Simple system report
app version: 2.24.2-r0
'wifi_status, interface: wlan0':
- wifi_mode: infrastructure
- ip: 192.168.2.123
  is_added: true
  is_connected: true
  is_visible: false
  mac_address: 6C:21:A2:C0:6E:D6
  security: wpa-psk
  ssid: VentusTech
  uuid: 8b772dd0-aabc-4b03-9521-5f672794d070
base mode:
  base coordinates:
    accumulation: 2.0
    antenna offset:
      east: '0'
      north: '0'
      up: '0'
    coordinates:
    - 0
    - 0
    - 0
    format: llh
    mode: single-and-hold
  output:
    enabled: true
    io_type: tcpsvr
    port: 9000
  rtcm3 messages:
    '1006':
      enabled: true
      frequency: 0.10000000000000001
    '1074':
      enabled: true
      frequency: 1.0
    '1084':
      enabled: true
      frequency: 1.0
    '1094':
      enabled: false
      frequency: 1.0
    '1124':
      enabled: false
      frequency: 1.0
bluetooth:
  discoverable: true
  enabled: true
  pin: '***'
constraints:
  lora:
    frequency:
    - - 863000
      - 870000
correction input:
  input2:
    address: ntripcaster.gnssnet.hu
    enabled: true
    io_type: ntripcli
    mount_point: SGO_VRS-RTCM3.1-GLO
    password: '***'
    port: 2101
    send_position_to_base: true
    username: baukoord03
device:
  night_mode: false
  power_on_bottom_connector: false
  privacy_policy_accepted: true
  usage_analysis_accepted: true
logging:
  base:
    format: RTCM3
    started: false
  correction:
    format: RTCM3
    started: true
  debug: false
  interval: 24
  overwrite: true
  raw:
    format: UBX
    started: false
  solution:
    format: LLH
    started: false
lora:
  air rate: 2.6000000000000001
  frequency: 868000
  output power: 20.0
network:
  tcp_over_modem: false
position output:
  output1:
    enabled: true
    format: NMEA
    io_type: bluetooth
  output2:
    enabled: true
    format: LLH
    io_type: tcpsvr
    port: 9001
rtk settings:
  elevation mask angle: 15
  glonass ar mode: 'off'
  gps ar mode: fix-and-hold
  max horizontal acceleration: 1.0
  max vertical acceleration: 1.0
  positioning mode: kinematic
  positioning systems:
    compass: true
    galileo: true
    glonass: true
    gps: true
    qzss: false
  snr mask: 35
  update rate: 3
sound:
  mute: false
  volume: 100

The RCTM and UBX files are sadly way too short for post-processing.

Given that the messages are sent by your provider, I think the first stop is the NTRIP provider.

“The RCTM and UBX files are sadly way too short for post-processing.”

I understand this.
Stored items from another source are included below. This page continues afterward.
Relaxed structures from a DFT study of these cases:
- a top Cu atom (originally bonded to 1 O) carrying 1 HCOO (the surface has 1 H on its O atoms) on bare Cu2O(111)
- the etch reaction 1/2 Cu2O(s) + HCOOH(g) → Cu(HCOO)(g) + 0.5 H2O(g) of bulk Cu2O (Pn-3m)
- the vacancy left by removing a top Cu atom (originally bonded to 1 O) and putting 1 H in its place on bare Cu2O(111)
- the reaction Cu* + HCOOH(g) → Cu vacancy holding 1 H + Cu(HCOO)(g) at a top Cu atom (originally bonded to 1 O) on bare Cu2O(111)
- the reaction Cu* + HCOOH(g) → Cu(HCOO)* + H* (on O) at a top Cu atom (originally bonded to 1 O) on bare Cu2O(111)
- the reaction Cu(HCOO)* + H* (on O) → Cu vacancy holding 1 H + Cu(HCOO)(g) at a top Cu atom (originally bonded to 1 O) on bare Cu2O(111)

They can include metastable forms and reference structures, such as a clean host or a free molecule. Learned potentials proposed many of the starting structures, and made any amorphous part.

A slab (CCu64H2O34), relaxed in r2SCAN+rVV10 with the first 48 atoms held:
101
Lattice="11.9648 0 0 -5.9824 10.3618 0 0 0 27.5" pbc="T T F"
O 3.5 1.739 6
O 9.482 1.739 6
O 0.509 6.92 6
O 6.491 6.92 6
Cu -1.04 2.603 6.627
Cu 4.942 2.603 6.627
Cu -4.031 7.784 6.627
Cu 1.951 7.784 6.627
Cu 3.378 0.077 6.687
Cu 9.361 0.077 6.687
Cu 2.124 2.662 6.716
Cu 8.107 2.662 6.716
Cu 0.387 5.258 6.687
Cu 6.369 5.258 6.687
Cu -0.867 7.843 6.716
Cu 5.116 7.843 6.716
O 0.505 3.472 7.111
O 6.487 3.472 7.111
O -2.486 8.653 7.111
O 3.496 8.653 7.111
Cu -2.011 4.684 7.224
Cu 3.971 4.684 7.224
Cu -5.002 9.865 7.224
Cu 0.98 9.865 7.224
O -0.15 0.395 8.472
O 5.833 0.395 8.472
O -3.141 5.576 8.472
O 2.841 5.576 8.472
Cu 0.05 3.676 8.914
Cu 6.032 3.676 8.914
Cu -2.941 8.857 8.914
Cu 3.041 8.857 8.914
Cu 1.334 1.229 9.211
Cu 4.325 1.218 9.158
Cu 7.316 1.229 9.211
Cu 10.307 1.218 9.158
Cu -1.658 6.41 9.211
Cu 1.334 6.399 9.158
Cu 4.325 6.41 9.211
Cu 7.316 6.399 9.158
Cu 2.772 3.872 9.252
Cu 8.754 3.872 9.252
Cu -0.219 9.053 9.252
Cu 5.763 9.053 9.252
O 2.842 2.11 9.836
O 8.824 2.11 9.836
O -0.149 7.291 9.836
O 5.833 7.291 9.836
O -0.225 3.768 10.748
O 5.629 3.988 10.705
O -3.214 8.996 10.748
O 2.652 9.035 10.727
Cu 4.247 9.847 11.245
Cu 7.243 4.702 11.285
Cu -1.721 9.968 11.302
Cu -0.189 2.04 11.405
Cu 5.648 2.289 11.436
Cu -1.708 4.635 11.424
Cu -3.175 7.25 11.368
Cu 1.204 9.985 11.387
Cu 1.217 4.686 11.472
Cu 4.141 4.808 11.464
Cu 2.621 7.343 11.482
Cu -4.711 9.824 11.453
Cu 2.814 2.013 11.662
Cu 8.559 2.225 11.664
Cu -0.32 7.223 11.661
Cu 5.53 7.443 11.656
O 5.72 0.55 12.032
O 8.764 5.515 12.024
O 11.719 0.317 12.058
O 2.639 5.634 12.197
Cu 10.447 0.595 13.425
Cu 7.564 5.992 13.409
O 2.796 1.906 13.498
O 8.232 2.451 13.487
O -0.51 7.133 13.494
O 5.145 7.749 13.46
Cu -0.371 5.3 13.631
Cu -0.822 10.071 13.637
Cu 1.188 2.799 13.653
Cu 4.107 3.161 13.829
Cu 2.715 0.11 13.89
Cu 9.946 2.97 13.873
Cu 6.784 3.536 13.867
Cu -2.071 8.008 13.936
Cu 6.863 8.273 13.891
Cu 3.604 8.646 13.929
Cu 8.154 0.68 14.004
Cu 2.289 5.374 13.997
Cu 5.241 5.98 13.963
Cu 0.849 8.291 13.95
O -0.356 3.575 14.367
O 5.307 4.297 14.561
O -3.538 8.826 14.58
O 2.111 9.366 14.646
H -0.047 3.801 15.403
O 2.141 5.403 15.83
O 0.42 4.136 16.597
C 1.414 4.886 16.725
H 1.707 5.139 17.755

A slab (CCu64H2O34), relaxed in r2SCAN+rVV10 with the first 48 atoms held:
101
Lattice="11.9648 0 0 -5.9824 10.3618 0 0 0 27.5" pbc="T T F"
O 3.5 1.739 6
O 9.482 1.739 6
O 0.509 6.92 6
O 6.491 6.92 6
Cu -1.04 2.603 6.627
Cu 4.942 2.603 6.627
Cu -4.031 7.784 6.627
Cu 1.951 7.784 6.627
Cu 3.378 0.077 6.687
Cu 9.361 0.077 6.687
Cu 2.124 2.662 6.716
Cu 8.107 2.662 6.716
Cu 0.387 5.258 6.687
Cu 6.369 5.258 6.687
Cu -0.867 7.843 6.716
Cu 5.116 7.843 6.716
O 0.505 3.472 7.111
O 6.487 3.472 7.111
O -2.486 8.653 7.111
O 3.496 8.653 7.111
Cu -2.011 4.684 7.224
Cu 3.971 4.684 7.224
Cu -5.002 9.865 7.224
Cu 0.98 9.865 7.224
O -0.15 0.395 8.472
O 5.833 0.395 8.472
O -3.141 5.576 8.472
O 2.841 5.576 8.472
Cu 0.05 3.676 8.914
Cu 6.032 3.676 8.914
Cu -2.941 8.857 8.914
Cu 3.041 8.857 8.914
Cu 1.334 1.229 9.211
Cu 4.325 1.218 9.158
Cu 7.316 1.229 9.211
Cu 10.307 1.218 9.158
Cu -1.658 6.41 9.211
Cu 1.334 6.399 9.158
Cu 4.325 6.41 9.211
Cu 7.316 6.399 9.158
Cu 2.772 3.872 9.252
Cu 8.754 3.872 9.252
Cu -0.219 9.053 9.252
Cu 5.763 9.053 9.252
O 2.842 2.11 9.836
O 8.824 2.11 9.836
O -0.149 7.291 9.836
O 5.833 7.291 9.836
O -0.2 3.771 10.749
O 5.59 3.985 10.699
O 2.626 9.047 10.723
O -3.163 8.99 10.756
Cu 7.202 4.705 11.281
Cu 4.212 9.837 11.284
Cu -1.694 9.996 11.299
Cu -0.153 2.023 11.366
Cu -1.693 4.63 11.427
Cu -3.169 7.24 11.369
Cu -4.671 9.809 11.433
Cu 1.188 9.998 11.398
Cu 5.622 2.297 11.459
Cu 1.215 4.696 11.522
Cu 4.115 4.814 11.48
Cu 2.614 7.352 11.47
Cu 2.738 2.037 11.669
Cu 8.549 2.241 11.659
Cu -0.35 7.134 11.651
Cu 5.628 7.437 11.658
O 11.732 0.272 11.984
O 8.746 5.494 11.987
O 5.73 0.567 12.084
O 2.633 5.664 12.235
Cu 10.62 0.756 13.428
Cu 7.645 5.954 13.45
O 2.661 1.932 13.508
O 8.21 2.453 13.48
O -0.53 7.049 13.487
O 5.317 7.746 13.461
Cu -0.88 10.05 13.634
Cu 3.737 8.664 13.729
Cu 1.02 2.728 13.802
Cu 4.033 3.136 13.798
Cu -0.419 5.235 13.791
Cu 0.849 8.242 13.779
Cu 8.234 0.672 13.95
Cu 9.918 2.993 13.895
Cu 6.747 3.524 13.853
Cu 5.294 5.963 13.938
Cu 7.012 8.27 13.935
Cu 2.691 0.148 13.953
Cu 2.506 6.086 14.028
Cu -2.038 7.974 13.992
O -0.442 3.555 14.45
O 5.244 4.271 14.516
O 2.178 9.295 14.509
O -3.433 8.865 14.684
H 2.272 8.759 15.743
O 2.41 6.21 15.876
O 2.322 8.309 16.742
C 2.377 7.035 16.805
H 2.397 6.64 17.827

A slab (CCu64H2O34), relaxed in r2SCAN+rVV10 with the first 48 atoms held:
101
Lattice="11.9648 0 0 -5.9824 10.3618 0 0 0 27.5" pbc="T T F"
O 3.5 1.739 6
O 9.482 1.739 6
O 0.509 6.92 6
O 6.491 6.92 6
Cu -1.04 2.603 6.627
Cu 4.942 2.603 6.627
Cu -4.031 7.784 6.627
Cu 1.951 7.784 6.627
Cu 3.378 0.077 6.687
Cu 9.361 0.077 6.687
Cu 2.124 2.662 6.716
Cu 8.107 2.662 6.716
Cu 0.387 5.258 6.687
Cu 6.369 5.258 6.687
Cu -0.867 7.843 6.716
Cu 5.116 7.843 6.716
O 0.505 3.472 7.111
O 6.487 3.472 7.111
O -2.486 8.653 7.111
O 3.496 8.653 7.111
Cu -2.011 4.684 7.224
Cu 3.971 4.684 7.224
Cu -5.002 9.865 7.224
Cu 0.98 9.865 7.224
O -0.15 0.395 8.472
O 5.833 0.395 8.472
O -3.141 5.576 8.472
O 2.841 5.576 8.472
Cu 0.05 3.676 8.914
Cu 6.032 3.676 8.914
Cu -2.941 8.857 8.914
Cu 3.041 8.857 8.914
Cu 1.334 1.229 9.211
Cu 4.325 1.218 9.158
Cu 7.316 1.229 9.211
Cu 10.307 1.218 9.158
Cu -1.658 6.41 9.211
Cu 1.334 6.399 9.158
Cu 4.325 6.41 9.211
Cu 7.316 6.399 9.158
Cu 2.772 3.872 9.252
Cu 8.754 3.872 9.252
Cu -0.219 9.053 9.252
Cu 5.763 9.053 9.252
O 2.842 2.11 9.836
O 8.824 2.11 9.836
O -0.149 7.291 9.836
O 5.833 7.291 9.836
O -0.2 3.771 10.749
O 5.59 3.985 10.699
O 2.627 9.046 10.723
O -3.163 8.989 10.756
Cu 7.202 4.704 11.281
Cu 4.212 9.837 11.284
Cu -1.694 9.995 11.299
Cu -0.152 2.023 11.367
Cu -1.693 4.63 11.427
Cu -3.169 7.24 11.369
Cu -4.671 9.809 11.433
Cu 1.188 9.997 11.398
Cu 5.622 2.297 11.459
Cu 1.215 4.696 11.521
Cu 4.116 4.815 11.48
Cu 2.614 7.352 11.469
Cu 2.739 2.038 11.669
Cu 8.548 2.24 11.659
Cu -0.351 7.135 11.651
Cu 5.627 7.436 11.658
O 11.732 0.272 11.984
O 8.746 5.493 11.987
O 5.73 0.566 12.084
O 2.634 5.664 12.235
Cu 10.62 0.755 13.429
Cu 7.646 5.955 13.45
O 2.662 1.933 13.508
O 8.21 2.452 13.48
O -0.532 7.05 13.487
O 5.316 7.746 13.461
Cu -0.88 10.052 13.634
Cu 3.736 8.662 13.73
Cu 1.021 2.728 13.802
Cu 4.034 3.137 13.799
Cu -0.418 5.235 13.79
Cu 0.848 8.243 13.78
Cu 8.234 0.672 13.95
Cu 9.919 2.993 13.894
Cu 6.748 3.524 13.853
Cu 5.295 5.963 13.938
Cu 7.011 8.271 13.935
Cu 2.691 0.149 13.953
Cu 2.506 6.088 14.028
Cu -2.039 7.976 13.991
O -0.441 3.555 14.449
O 5.245 4.271 14.516
O 2.177 9.294 14.509
O -3.434 8.866 14.684
H 2.273 8.759 15.744
O 2.409 6.211 15.875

Can you give me a suggestion?

“Given that the messages are sent by your provider, I think the first stop is the NTRIP provider.”
As i wrote, i spoke to the prvider, and the difference between the two sources are the 1006 messages.

Why doesn’t the provider change this? Why should the 2 streams be different in this regard?

I have the exactly same problem with different NTRIP streams.
The first stream is GPS+GLO and the second is GPS+GLO+GAL+BEI.
The difference in Z is about 10cm when switching between the streams.
I have no idea why this happens and i think it is irrelevant of the equipment used.
I have reported the problem to the CORS manager but I had no response.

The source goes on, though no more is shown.